From the standpoint of a faculty dominated by the race/class/gender trinity, the purported facts proved too tempting to resist: wealthy, white males accused of brutally attacking a poor, African-American female. And so dozens of Duke professors abandoned the academy’s traditional fealty to due process to embrace the version of events offered by Durham’s unethical (and subsequently disbarred) district attorney, Mike Nifong.

In their most prominent action, eighty-eight Duke faculty members signed a public statement affirming that something “happened” to Crystal Mangum. They actually boasted of their closed-mindedness by promising to continue their crusade regardless of “what the police say or the court decides.”

And after high-profile protests that had urged the castration of the lacrosse captains and blanketed the campus with “wanted” posters containing 43 of the lacrosse players’ photos, the Duke faculty members had a message for the protesters: “Thank you for not waiting and for making yourselves heard.”

Why was it so important for the protesters not to have waited until the facts were known? Not a single member of the Group of 88 has ever explained.

But perhaps the most chilling line in the Group of 88 statement was also its most banal—a notice at the bottom of the page, listing the 15 Duke academic departments and programs that chose to “sign onto this ad.” That such a wide swath of the Duke academic community officially affiliated with an inflammatory statement sent a powerful message in spring 2006.

It turned out that, with the exception of the African-American Studies Program, none of the academic departments had formally taken a vote to endorse affiliating with the statement. Yet this breach of standard academic protocol appears to have had no consequences at Duke.

An unwillingness to engage in any critical self-reflection is the foremost legacy of how the academy responded to the lacrosse case, at Duke and beyond.

Duke spent tens of millions of dollars in settlement costs and legal fees for the lawsuits filed by the lacrosse players. (Some of that money unsuccessfully attempted to force me to reveal confidential e-mail exchanges with my sources.) It’s easy to see why Duke was so eager to settle the lawsuits before all discovery material became public. Early filings in the case attached a handful of administrators’ e-mails, including an April 2006 missive from president Richard Brodhead, musing that the movie Primal Fear might be an appropriate lens through which to view the case.

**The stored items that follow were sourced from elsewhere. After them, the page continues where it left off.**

First-principles data

Formula	Space group	System	Theory	Remark	Result	measured
trigonal SiC (silicon carbide)	P3m1	ε_[1-100] = -1%, uniaxial	HSE	-	optical absorption threshold at 10 per micron 5.710 eV; reflectivity at 589 nm 18.38 %; refractive index at 589 nm 2.501; extinction coefficient κ (λ = 589 nm) 0.000; refractive index at 193 nm 3.601; extinction coefficient κ (λ = 193 nm) 0.519	unstrained SiC (phase not stated): refractive index 2.68 (average)
thortveitite-type magnesium pyroarsenate	-	ε_[010] = +1%, uniaxial	GGA-PBEsol	-	V/N 12 A^3/atom	unstrained Mg2As2O7 (C2/m): volume 11.77 Å³/atom (diffraction)
rhombohedral MoPd	R-3m	-	GGA-PBEsol	-	V/N 15 A^3/atom	-
monoclinic Pd5Cd	C2/m	-	HSE	-	V/N 16 A^3/atom	-
monoclinic InNbP2O8	C2/m	under 6 GPa	r²SCAN+rVV10	doubtful: the gap is so narrow that the bands may be crossed or inverted	theoretical lowest direct band-gap energy E_dir 0.421 eV	-
monoclinic Mg2Pb5S5Se2	Cm	ε_[010] = -2%, uniaxial	r²SCAN	-	V/N 25 A^3/atom	-
chalcopyrite CuAlSe2	I-42d	-	SevenNet-0 (machine-learned potential)	-	G_VRH 22.32 GPa; polycrystalline Young's modulus (Hill) 59.97 GPa; C11 82.27 GPa; C12 53.38 GPa; C13 54.61 GPa; C33 85.12 GPa	-
rhombohedral TiNb2Ir4Al	R-3m	-	MS2	-	near-Fermi-level density of states (DOS, window half-width ≈ 0.2 eV) 0.728 states/eV per atom	-
trigonal NaAlTe2	P-3m1	-	GGA-PBEsol	-	formation energy -0.6 eV atom⁻¹	-
hexagonal PbHfO3 (lead hafnate)	P6_3/mmc	-	MGGAC	-	theoretical band gap Eg 3.5 eV	PbHfO3 (perovskite, Pbam): band gap 3.4 eV (optical measurement)
monoclinic GeSi5	P2/c	biaxially strained by +1% in the (001) plane	MS2	-	mh* (harmonic average over directions) 0.254 mₑ; strain energy 2.204 meV/atom; direction-averaged in-plane stress σip (positive for tension) 1.761 GPa	-
orthorhombic K2PdF3Br	Amm2	-	HSE	-	theoretical band gap Eg 2.6 eV	-
tetragonal Mo3Al4	I4/mmm	-	r²SCAN	-	near-Fermi-level density of states (DOS, window half-width ≈ 0.2 eV) 0.617 states/eV per atom; G_VRH 73.06 GPa; polycrystalline Young's modulus (Hill) 190.9 GPa; C11 213.1 GPa; C12 163.5 GPa; C13 118.6 GPa	-
monoclinic BaCa4Te3Se2	Cm	biaxially strained by -1.2% in the (010) plane	r²SCAN	-	V/N 32 A^3/atom	-
hexagonal CuCNS	P6_3mc	shear strain of +3.38% between the [0001] and [11-20] directions	GGA-PBEsol	-	theoretical band gap Eg 1.9 eV	unstrained CuCNS (P63mc): band gap 3.6 eV
rhombohedral Sn2InN	R3m	-	MS2	doubtful: it includes the strain energy of another functional's geometry	formation energy 0.2 eV atom⁻¹	-
hexagonal HgSnSeTe	P6_3mc	-	rev-vdW-DF2	-	median photon energy hν for optical transitions 2.600 eV	-
trigonal KRuAlH6	P312	-	MACE-MPA-0 (machine-learned potential)	-	G_VRH 18.60 GPa; polycrystalline Young's modulus (Hill) 49.21 GPa; C11 144.2 GPa; C12 55.18 GPa; C13 24.44 GPa; C33 34.71 GPa	-
orthorhombic CoNi3Si8	Cmmm	-	LDA	-	near-Fermi-level density of states (DOS, window half-width ≈ 0.4 eV) 0.202 states/eV per atom	-
LiAgScAlS4	I-4	-	GGA-PBEsol	-	effective mass of electrons 0.84 mₑ	-
Ag3Ge	P63/mmc	-	PET-OMat-S (machine-learned potential)	-	C44 4.72 GPa; VRH Poisson's ratio 0.447; polycrystalline longitudinal sound velocity 3.093 km s⁻¹; polycrystalline transverse sound velocity 0.958 km s⁻¹; Debye characteristic temperature from elastic data 124.0 K	-
rhombohedral Sn3Si4Ge7	R3m	R3m ordering, 14% unlike pairs	AM05	-	relative energy vs. the R3m ordering with 29% heteroatomic pairs -0.183 meV/atom	-
kesterite Cu2ZnGeTe4	-	ε = +1.5% along [001], all other strain components zero	PET-OMAD-S (machine-learned potential)	-	strain energy 1.346 meV/atom; applied uniaxial stress (σ > 0 for tension) 1.062 GPa	-
cubic ZrIr7	Fm-3m	-	LAK	-	V/N 15 A^3/atom	-
trigonal Ca2MnI6	P-31m	-	rev-vdW-DF2	-	bulk elastic modulus 15 GPa	-
orthorhombic MgTiAg4	Cmmm	ε = +1.5% along [100], all other strain components zero	SCAN+rVV10	-	near-Fermi-level density of states (DOS, window half-width ≈ 0.2 eV) 0.438 states/eV per atom	-
rhombohedral Nb2PtCo3	R-3m	ε_[1-100] = -1%, uniaxial	r²SCAN	-	near-Fermi-level density of states (DOS, window half-width ≈ 0.2 eV) 1.352 states/eV per atom; strain energy 1.403 meV/atom; applied uniaxial stress (σ > 0 for tension) -3.350 GPa	-
Ag15P4S16Cl3	I-43d	-	r²SCAN	-	V/N 22 A^3/atom	volume 21.49 Å³/atom (diffraction)
BaLuTe2F	P4/mmm	-	WC	-	bulk elastic modulus 54 GPa	-
CrB-type scandium monosilicide	-	-	WC	-	V/N 18 A^3/atom	-
monoclinic H8NC3Cl	P2_1/c	ε = +2.4% along [010], all other strain components zero	GGA-PBEsol	without LO-TO splitting	highest phonon wavenumber at q = 0 (without LO–TO splitting) 3001 1/cm	-
HfZrNb2Ga2	P4/nmm	-	GGA-PBEsol	-	formation energy -0.4 eV atom⁻¹	-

In that film, a character played by Ed Norton convinces his lawyers he was wrongfully accused, only to accidentally confess his guilt in the closing scene. One can only imagine what the full archive of Brodhead’s 2006 e-mails would have revealed.

Since the ending of the lacrosse case, Duke’s trustees have conferred on Brodhead two new five-year terms as president.

Well, if you’re wondering where the “burn it all to the ground” sentiments in American politics come from, stuff like this is one source. The pervasive rot in America’s political and intellectual ruling classes is evident, it’s easy to see why some people may conclude that it’s irreversible by ordinary means. I don’t feel that way yet, but the wake-up call has been sounded, and the ruling class has hit the snooze button repeatedly. Eventually, they’re going to have to take that pillow off their head.